I have 3 classes and hundreds of attributes each with ~50 values (continuous, but discretized based on quartiles).  After calculating information gain for each attribute I sort the information gain in descending order.  My goal is not to generate a tree, but rather to perform instance-based learning using the cumulative list of attributes selected. 

Something I have not seen in the literature is what to do if a majority of the attributes with the greatest information gain have less impurity but in one particular class.  Given this problem, is there a commonly used method for weighting or selecting attributes which are the purest for a class?  (I have tried selecting attributes with the greatest gain for each class, looping through 3 classes each time I select the next best attribute, and that seemed to work better than just selecting attributes with the greatest gain).  Do I need to "prune" unwanted attributes?  If so, are there any papers which show background methods and criteria for pruning unwanted attributes in instance-based learning?  

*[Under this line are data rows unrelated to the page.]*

{"formula": "Si(001)/VCoSi interface", "xc": "ML-DFT-r2SCAN", "specific interface energy γi [J m⁻²]": 1.7}
{"formula": "Fe7AgBa2", "sg": "P63/m, no. 176", "xc": "ML-DFT-r2SCAN", "formation energy from the elements [eV/atom]": 0.3}
{"formula": "GaIn2MnO6 (101)", "sg": "Cmce, no. 64", "xc": "ML-r²SCAN+U", "specific surface energy [J m⁻²]": 1.2}
{"formula": "PdPtTh", "sg": "P-62m, no. 189", "xc": "ML-PBEsol + spin-orbit coupling", "electron-phonon resistivity at 300 K [micro-ohm cm]": 31}
{"formula": "Fe in Cu at 750 K", "xc": "ML-DFT-r2SCAN", "ΔG_seg (bulk → GB) [eV]": -0.1}
{"formula": "4H-SiC(0001)/Ta2B interface", "xc": "ML-r²SCAN with HSE06 band edges", "remark": "this method failed a lab check", "n-type Schottky barrier height [eV]": 1.0}
{"formula": "CdCo4Ca5O14", "sg": "P21, no. 4", "xc": "ML-r²SCAN+U", "predicted electronic band gap [eV]": 1.0}
{"formula": "ThPIn", "sg": "P-62m, no. 189", "xc": "ML-r²SCAN+rVV10", "rigidity modulus [GPa]": 40}
{"formula": "Fe9Zr2La (10-14)", "sg": "R-3m, no. 166", "xc": "ML-DFT (LDA)", "WF [eV]": 3.8}
{"formula": "C13H15N3O3 (110)", "sg": "Cc, no. 9", "xc": "ML-DFT-r2SCAN", "valence band maximum below the vacuum level [eV]": 5.4}
{"formula": "La2U2Ti2O13", "sg": "C2/m", "case": "interstitial O", "xc": "ML-r²SCAN with HSE06 band edges", "remark": "further charges may be stable", "(+/0) donor level above the valence band [eV]": 1.1}
{"formula": "platinum disulfide", "sg": "R-3m, no. 166", "case": "Cl_{S} defect", "xc": "ML-DD-RSH-CAM", "remark": "further charges may be stable", "(+/0) donor level above the valence band [eV]": 1.2}
{"formula": "LaYO3(110) on Hf2N2S(0001)", "xc": "ML-r²SCAN+rVV10 with HSE06 band edges", "Ev(LaYO3) - Ev(Hf2N2S) [eV]": -2.0}
{"formula": "SnIr (210)", "sg": "Pnma, no. 62", "xc": "ML-DFT-r2SCAN", "WF [eV]": 4.7}
{"formula": "MgKSbTe3 (10-1)", "sg": "P21/m, no. 11", "xc": "ML-r²SCAN+rVV10", "specific surface energy [J m⁻²]": 0.3}
{"formula": "In0.0625Ga0.9375As0.5625Sb0.4375/In0.4375Al0.5625As0.75Sb0.25 on AlP(001)", "xc": "ML-HSE06 + spin-orbit coupling", "remark": "this method failed a lab check", "Ec(In0.4375Al0.5625As0.75Sb0.25) - Ec(In0.0625Ga0.9375As0.5625Sb0.4375) [eV]": -0.2}
{"formula": "Ca4RuO6", "sg": "R-3c", "xc": "ML-DFT-r2SCAN", "hole effective mass [m0]": 3}
{"formula": "monolayer PtSe2 on RuAl(110)", "xc": "ML-r²SCAN+rVV10 with HSE06 band edges", "remark": "this method failed a lab check", "n-type Schottky barrier height [eV]": 1.1}
{"formula": "Ir21V2B6", "sg": "Fm-3m, no. 225", "xc": "ML-DFT-r2SCAN", "mean linear CTE at room temperature [×10⁻⁶ K⁻¹]": 7}
{"formula": "SiO2/HfO2 (amorphous, oxide dipole layer with Pr/Gd = 75/25)", "xc": "ML-DFT-r2SCAN", "remark": "a learned potential made the glass; this method failed a lab check; the HfO2 is largely crystalline", "Vth change [V]": -0.58}
{"formula": "W5Si3 on Si(111), with segregated As", "xc": "ML-r²SCAN with HSE06 band edges", "remark": "this method failed a lab check", "n-type Schottky barrier height [eV]": 0.4}
{"formula": "MgPd(100) with a Cu3TaS4(100) overlayer", "xc": "ML-r²SCAN+rVV10", "remark": "this method failed a lab check", "ideal work of separation (W_sep) [J m⁻²]": 1.6}
{"formula": "TiAl(110)/HfS2(0001)", "xc": "ML-r²SCAN+rVV10 with HSE06 band edges", "remark": "this method failed a lab check", "n-type Schottky barrier height [eV]": 0.2}
{"formula": "CdMgTeSe", "sg": "R3m, no. 160", "case": "N_{Se} defect, at the chemical potential limit most favorable to the defect", "xc": "ML-r²SCAN+rVV10 with HSE06 band edges", "remark": "further charges may be stable", "defect formation energy with EF halfway between the VBM and CBM [eV]": 1.5}
{"formula": "Cs2Se2O7", "sg": "P21, no. 4", "xc": "ML-r²SCANh", "predicted electronic band gap [eV]": 5.2}
{"formula": "IrGd2O6", "sg": "C2/c, no. 15", "case": "Vac_{Ir}^{×} defect, iridium-rich environment", "xc": "ML-DFT-r2SCAN", "E_form [eV]": 7.2}
{"formula": "Be4GeN4", "sg": "P42/nmc, no. 137", "xc": "ML-r²SCANh", "formation energy from the elements [eV/atom]": -0.9}
{"formula": "Zn2BaAs2", "sg": "P-3m1, no. 164", "case": "Ba_{i} defect", "xc": "ML-DFT-HSE06", "remark": "further charges may be stable", "(+/0) donor level above the valence band [eV]": 0.8}
{"formula": "InBeAsTe", "sg": "Pmn21, no. 31", "xc": "ML-HSE06 with spin-orbit coupling where it matters, over all directions", "me* [m0]": 0.24}
{"formula": "BaF2(111) on BaCu2O2(001)", "xc": "ML-r²SCAN+rVV10 with HSE06 band edges", "Ev(BaF2) - Ev(BaCu2O2) [eV]": -4.8}
{"formula": "MgGdRbSe3 (023)", "sg": "Cmcm, no. 63", "xc": "ML-r²SCAN+rVV10", "specific surface energy [J m⁻²]": 0.5}
{"formula": "Ru(10-10)/monolayer SnS junction", "xc": "ML-r²SCAN+rVV10 with HSE06 band edges", "remark": "this method failed a lab check", "n-type Schottky barrier height [eV]": 0.5}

Last, another remaining question is that because my goal is not really to build a hierarchical tree, each time I select an attribute I use the accumulated attribute data and loop through all of the objects (train) in order to assign each object to the predicted class.  Each time I add an attribute, a confusion matrix is generated for classification of all the objects -- from which I obtain accuracy.  So I get a confusion matrix for the cumulative list of attributes at each step.  In this scenario, when should I stop selecting attributes?  Recall that I am not building a tree for which I can assess purity in each node, but rather picking off attributes to train and generate a confusion matrix in instance-based learning.